WHAT THIS TASK INVOLVES: From the Schedule 13G amendment on Iradimed Corporation common stock, list all the rules that appear under "Check the appropriate box to designate the rule pursuant to which this Schedule is filed:".

UNITED STATES
 
 
SECURITIES AND EXCHANGE COMMISSION
 
 
Washington, D.C. 20549
 
 
 
 
SCHEDULE 13G
(Rule 13d-102)
 
INFORMATION TO BE INCLUDED IN STATEMENTS FILED PURSUANT
TO § 240.13d-1(b), (c) AND (d) AND AMENDMENTS THERETO FILED PURUSANT TO § 240.13d-2


   (Amendment No. 1)*

IRADIMED CORPORATION

 (Name of Issuer)
 
Common Stock

 (Title of Class of Securities)

46266A109

 (CUSIP Number)
 
December 18, 2015

(Date of Event Which Requires Filing of this Statement)
 
Check the appropriate box to designate the rule pursuant to which this Schedule is filed:
Rule 13d-1(b)
Rule 13d-1(c)
Rule 13d-1(d)
 
This Amendment No. 1 to Schedule 13G is being filed by Roger Susi, the President and Chief Executive Officer of the Issuer, in his individual capacity and as Trustee of the Roger E Susi Revocable Trust. The Schedule 13G filed on February 17, 2015 (the “Schedule 13G”), is hereby amended and supplemented as set forth in this Amendment No. 1.
Each Item below amends and supplements the information disclosed under the corresponding Item of the Schedule 13G. Unless otherwise indicated herein, capitalized terms used but not defined in this Amendment No. 1 shall have the same meaning herein as are ascribed to such terms in the Schedule 13G.

SUPPLIED DATA:
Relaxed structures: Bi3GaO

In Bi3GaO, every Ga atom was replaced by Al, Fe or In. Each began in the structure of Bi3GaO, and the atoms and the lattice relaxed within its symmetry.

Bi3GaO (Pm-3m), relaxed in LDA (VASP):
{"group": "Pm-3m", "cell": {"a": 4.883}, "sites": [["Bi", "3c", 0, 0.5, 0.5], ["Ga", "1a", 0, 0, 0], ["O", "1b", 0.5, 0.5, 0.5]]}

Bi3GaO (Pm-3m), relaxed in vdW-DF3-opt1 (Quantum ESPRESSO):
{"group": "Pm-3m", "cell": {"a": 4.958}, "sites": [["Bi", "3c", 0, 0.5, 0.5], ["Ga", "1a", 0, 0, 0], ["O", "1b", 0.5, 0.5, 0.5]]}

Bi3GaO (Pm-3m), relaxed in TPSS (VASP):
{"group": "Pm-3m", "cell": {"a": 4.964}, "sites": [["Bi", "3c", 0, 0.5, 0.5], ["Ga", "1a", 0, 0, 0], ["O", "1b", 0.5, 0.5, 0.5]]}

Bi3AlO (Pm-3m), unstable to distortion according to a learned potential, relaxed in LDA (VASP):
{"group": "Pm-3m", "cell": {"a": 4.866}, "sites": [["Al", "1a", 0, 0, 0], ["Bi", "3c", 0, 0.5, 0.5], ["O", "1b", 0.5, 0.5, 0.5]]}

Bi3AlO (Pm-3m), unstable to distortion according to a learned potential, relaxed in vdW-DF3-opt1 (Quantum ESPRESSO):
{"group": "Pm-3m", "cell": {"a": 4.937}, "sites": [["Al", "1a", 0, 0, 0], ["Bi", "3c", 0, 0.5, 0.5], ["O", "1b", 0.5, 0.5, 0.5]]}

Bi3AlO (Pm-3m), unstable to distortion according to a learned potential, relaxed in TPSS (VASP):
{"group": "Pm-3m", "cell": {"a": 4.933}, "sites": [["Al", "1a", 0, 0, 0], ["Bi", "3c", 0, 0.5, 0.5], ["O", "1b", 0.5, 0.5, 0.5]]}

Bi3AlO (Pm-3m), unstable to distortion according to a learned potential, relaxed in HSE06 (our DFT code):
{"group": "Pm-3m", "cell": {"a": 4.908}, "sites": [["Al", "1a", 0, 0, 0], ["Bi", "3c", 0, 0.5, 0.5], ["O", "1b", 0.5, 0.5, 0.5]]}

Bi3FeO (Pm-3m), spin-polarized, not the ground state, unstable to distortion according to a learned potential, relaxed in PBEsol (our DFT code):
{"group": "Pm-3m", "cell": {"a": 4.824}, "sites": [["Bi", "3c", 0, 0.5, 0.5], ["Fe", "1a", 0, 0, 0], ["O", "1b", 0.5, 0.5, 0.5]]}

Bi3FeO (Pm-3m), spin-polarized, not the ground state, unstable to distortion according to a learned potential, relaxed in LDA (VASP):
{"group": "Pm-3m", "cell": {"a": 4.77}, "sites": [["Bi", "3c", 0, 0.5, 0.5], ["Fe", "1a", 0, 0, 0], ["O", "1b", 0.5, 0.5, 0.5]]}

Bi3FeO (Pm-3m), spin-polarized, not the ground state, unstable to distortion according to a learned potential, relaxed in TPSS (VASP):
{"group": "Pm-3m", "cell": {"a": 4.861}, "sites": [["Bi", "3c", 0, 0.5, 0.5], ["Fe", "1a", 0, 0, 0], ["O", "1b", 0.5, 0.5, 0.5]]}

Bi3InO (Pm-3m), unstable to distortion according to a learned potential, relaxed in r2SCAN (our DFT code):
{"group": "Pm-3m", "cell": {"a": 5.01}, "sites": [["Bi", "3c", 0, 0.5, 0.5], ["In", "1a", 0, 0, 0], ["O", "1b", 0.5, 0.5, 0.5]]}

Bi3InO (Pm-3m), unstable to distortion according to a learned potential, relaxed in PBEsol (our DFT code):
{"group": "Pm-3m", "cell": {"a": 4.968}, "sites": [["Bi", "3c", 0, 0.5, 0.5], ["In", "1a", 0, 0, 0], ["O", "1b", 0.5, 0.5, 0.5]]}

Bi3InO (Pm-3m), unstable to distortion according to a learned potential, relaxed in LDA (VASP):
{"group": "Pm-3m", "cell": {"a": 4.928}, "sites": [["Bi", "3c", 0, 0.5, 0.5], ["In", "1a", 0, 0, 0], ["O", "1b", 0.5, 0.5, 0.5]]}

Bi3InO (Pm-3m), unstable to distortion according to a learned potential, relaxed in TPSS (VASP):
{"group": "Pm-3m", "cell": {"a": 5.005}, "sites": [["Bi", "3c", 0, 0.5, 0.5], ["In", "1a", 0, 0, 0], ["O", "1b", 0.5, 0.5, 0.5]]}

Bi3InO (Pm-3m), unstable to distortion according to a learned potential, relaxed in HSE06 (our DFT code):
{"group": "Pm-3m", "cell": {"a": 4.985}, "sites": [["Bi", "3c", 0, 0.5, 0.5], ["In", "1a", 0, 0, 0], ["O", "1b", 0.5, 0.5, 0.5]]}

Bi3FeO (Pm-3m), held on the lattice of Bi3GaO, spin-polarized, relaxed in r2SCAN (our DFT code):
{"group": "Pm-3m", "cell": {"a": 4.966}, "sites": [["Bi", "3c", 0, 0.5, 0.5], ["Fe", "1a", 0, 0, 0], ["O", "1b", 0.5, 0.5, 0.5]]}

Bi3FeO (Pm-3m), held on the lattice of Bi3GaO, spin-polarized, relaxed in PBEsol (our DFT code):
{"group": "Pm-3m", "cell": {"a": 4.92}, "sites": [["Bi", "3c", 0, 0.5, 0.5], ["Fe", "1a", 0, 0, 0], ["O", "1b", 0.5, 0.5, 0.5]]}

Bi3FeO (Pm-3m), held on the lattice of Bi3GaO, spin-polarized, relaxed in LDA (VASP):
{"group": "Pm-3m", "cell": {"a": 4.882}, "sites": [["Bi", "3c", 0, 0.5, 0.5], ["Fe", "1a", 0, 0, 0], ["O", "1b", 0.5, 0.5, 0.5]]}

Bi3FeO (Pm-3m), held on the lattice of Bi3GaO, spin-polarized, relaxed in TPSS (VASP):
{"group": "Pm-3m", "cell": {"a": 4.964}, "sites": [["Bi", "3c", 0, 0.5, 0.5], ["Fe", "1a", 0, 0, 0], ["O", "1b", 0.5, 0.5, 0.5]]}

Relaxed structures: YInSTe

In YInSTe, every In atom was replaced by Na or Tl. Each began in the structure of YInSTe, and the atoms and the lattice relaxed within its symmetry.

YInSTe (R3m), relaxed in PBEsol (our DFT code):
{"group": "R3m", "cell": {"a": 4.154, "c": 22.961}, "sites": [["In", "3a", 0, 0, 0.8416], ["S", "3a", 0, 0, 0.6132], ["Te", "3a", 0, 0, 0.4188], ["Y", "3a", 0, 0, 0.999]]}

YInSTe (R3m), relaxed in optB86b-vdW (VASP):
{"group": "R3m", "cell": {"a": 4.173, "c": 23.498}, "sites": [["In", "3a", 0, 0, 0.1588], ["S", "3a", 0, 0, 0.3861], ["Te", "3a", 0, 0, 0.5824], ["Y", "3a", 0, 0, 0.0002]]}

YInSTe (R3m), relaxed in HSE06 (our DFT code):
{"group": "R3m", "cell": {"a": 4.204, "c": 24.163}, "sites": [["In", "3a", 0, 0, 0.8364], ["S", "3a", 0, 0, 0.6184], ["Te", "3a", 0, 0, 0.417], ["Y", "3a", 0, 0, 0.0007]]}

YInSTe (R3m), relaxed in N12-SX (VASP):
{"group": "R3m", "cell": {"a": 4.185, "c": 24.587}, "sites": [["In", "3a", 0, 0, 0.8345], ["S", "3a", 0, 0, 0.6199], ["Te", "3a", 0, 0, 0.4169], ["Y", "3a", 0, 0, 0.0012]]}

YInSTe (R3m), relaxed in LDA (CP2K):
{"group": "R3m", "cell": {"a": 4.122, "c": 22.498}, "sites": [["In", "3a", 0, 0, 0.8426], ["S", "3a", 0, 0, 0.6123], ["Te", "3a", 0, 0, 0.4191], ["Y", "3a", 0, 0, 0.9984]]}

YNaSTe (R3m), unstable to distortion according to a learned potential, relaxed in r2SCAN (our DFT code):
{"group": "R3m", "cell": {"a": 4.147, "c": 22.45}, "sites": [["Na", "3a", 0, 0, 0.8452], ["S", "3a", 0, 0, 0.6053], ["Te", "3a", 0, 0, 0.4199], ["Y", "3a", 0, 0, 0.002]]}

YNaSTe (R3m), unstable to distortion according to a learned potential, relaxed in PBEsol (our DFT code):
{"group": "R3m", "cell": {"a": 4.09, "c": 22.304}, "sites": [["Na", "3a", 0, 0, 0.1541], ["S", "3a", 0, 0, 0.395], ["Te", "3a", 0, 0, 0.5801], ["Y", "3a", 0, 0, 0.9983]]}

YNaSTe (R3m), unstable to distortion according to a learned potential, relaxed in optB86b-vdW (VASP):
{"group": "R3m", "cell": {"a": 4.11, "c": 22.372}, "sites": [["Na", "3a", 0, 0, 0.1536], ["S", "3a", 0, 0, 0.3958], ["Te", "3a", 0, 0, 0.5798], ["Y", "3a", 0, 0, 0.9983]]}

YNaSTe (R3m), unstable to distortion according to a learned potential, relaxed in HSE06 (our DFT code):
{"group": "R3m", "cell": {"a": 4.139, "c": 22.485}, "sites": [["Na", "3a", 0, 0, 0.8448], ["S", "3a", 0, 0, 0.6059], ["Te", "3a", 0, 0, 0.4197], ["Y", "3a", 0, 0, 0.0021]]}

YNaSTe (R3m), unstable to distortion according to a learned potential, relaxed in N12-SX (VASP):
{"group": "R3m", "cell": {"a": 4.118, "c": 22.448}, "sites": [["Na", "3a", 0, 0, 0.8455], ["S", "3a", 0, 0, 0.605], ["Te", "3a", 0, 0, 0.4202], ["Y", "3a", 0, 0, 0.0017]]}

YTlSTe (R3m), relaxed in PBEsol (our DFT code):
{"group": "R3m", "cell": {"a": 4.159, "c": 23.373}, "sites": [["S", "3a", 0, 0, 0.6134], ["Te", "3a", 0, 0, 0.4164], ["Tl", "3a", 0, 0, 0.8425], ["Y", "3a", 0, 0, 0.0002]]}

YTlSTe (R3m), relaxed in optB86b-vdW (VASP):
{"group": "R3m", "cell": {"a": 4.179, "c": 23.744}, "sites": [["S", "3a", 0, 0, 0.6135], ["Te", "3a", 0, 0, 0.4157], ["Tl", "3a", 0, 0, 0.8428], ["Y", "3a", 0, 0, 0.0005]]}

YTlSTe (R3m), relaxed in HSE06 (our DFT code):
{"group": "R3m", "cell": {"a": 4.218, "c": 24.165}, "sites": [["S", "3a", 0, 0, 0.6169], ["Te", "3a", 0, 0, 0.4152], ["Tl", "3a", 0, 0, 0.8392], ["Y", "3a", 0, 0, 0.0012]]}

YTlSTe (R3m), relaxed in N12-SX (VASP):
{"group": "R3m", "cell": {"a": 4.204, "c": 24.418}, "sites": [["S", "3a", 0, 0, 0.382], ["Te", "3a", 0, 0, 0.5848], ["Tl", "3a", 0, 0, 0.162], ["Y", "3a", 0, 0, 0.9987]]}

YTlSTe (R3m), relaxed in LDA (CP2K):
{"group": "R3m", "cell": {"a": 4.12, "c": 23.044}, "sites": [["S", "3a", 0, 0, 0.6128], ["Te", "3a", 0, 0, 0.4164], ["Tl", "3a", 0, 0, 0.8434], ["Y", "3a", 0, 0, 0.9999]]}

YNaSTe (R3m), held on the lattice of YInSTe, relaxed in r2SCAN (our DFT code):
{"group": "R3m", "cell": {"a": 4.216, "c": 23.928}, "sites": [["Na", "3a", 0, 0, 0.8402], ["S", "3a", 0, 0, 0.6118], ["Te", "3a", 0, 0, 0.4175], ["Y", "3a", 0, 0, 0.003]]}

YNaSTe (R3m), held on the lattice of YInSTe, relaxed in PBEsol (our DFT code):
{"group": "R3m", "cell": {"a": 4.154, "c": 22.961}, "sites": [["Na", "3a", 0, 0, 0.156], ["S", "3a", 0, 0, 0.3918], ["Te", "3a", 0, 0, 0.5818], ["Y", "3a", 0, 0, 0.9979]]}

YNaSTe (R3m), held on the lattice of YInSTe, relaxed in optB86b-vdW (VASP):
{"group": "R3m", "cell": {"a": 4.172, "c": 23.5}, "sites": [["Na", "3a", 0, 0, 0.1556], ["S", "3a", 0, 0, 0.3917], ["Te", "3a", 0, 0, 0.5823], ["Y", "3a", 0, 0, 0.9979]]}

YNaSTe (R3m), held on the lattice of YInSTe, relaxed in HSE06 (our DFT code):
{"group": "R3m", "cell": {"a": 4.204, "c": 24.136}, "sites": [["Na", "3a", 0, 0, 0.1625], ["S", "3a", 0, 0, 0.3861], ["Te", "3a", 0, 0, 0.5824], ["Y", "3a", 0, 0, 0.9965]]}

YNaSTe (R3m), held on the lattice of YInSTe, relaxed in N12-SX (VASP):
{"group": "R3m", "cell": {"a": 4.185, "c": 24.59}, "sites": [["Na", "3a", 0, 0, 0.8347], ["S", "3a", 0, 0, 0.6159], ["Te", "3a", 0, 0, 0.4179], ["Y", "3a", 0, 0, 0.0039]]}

COMPLETED EXERCISE: The rules are Rule 13d-1(b), Rule 13d-1(c) and Rule 13d-1(d).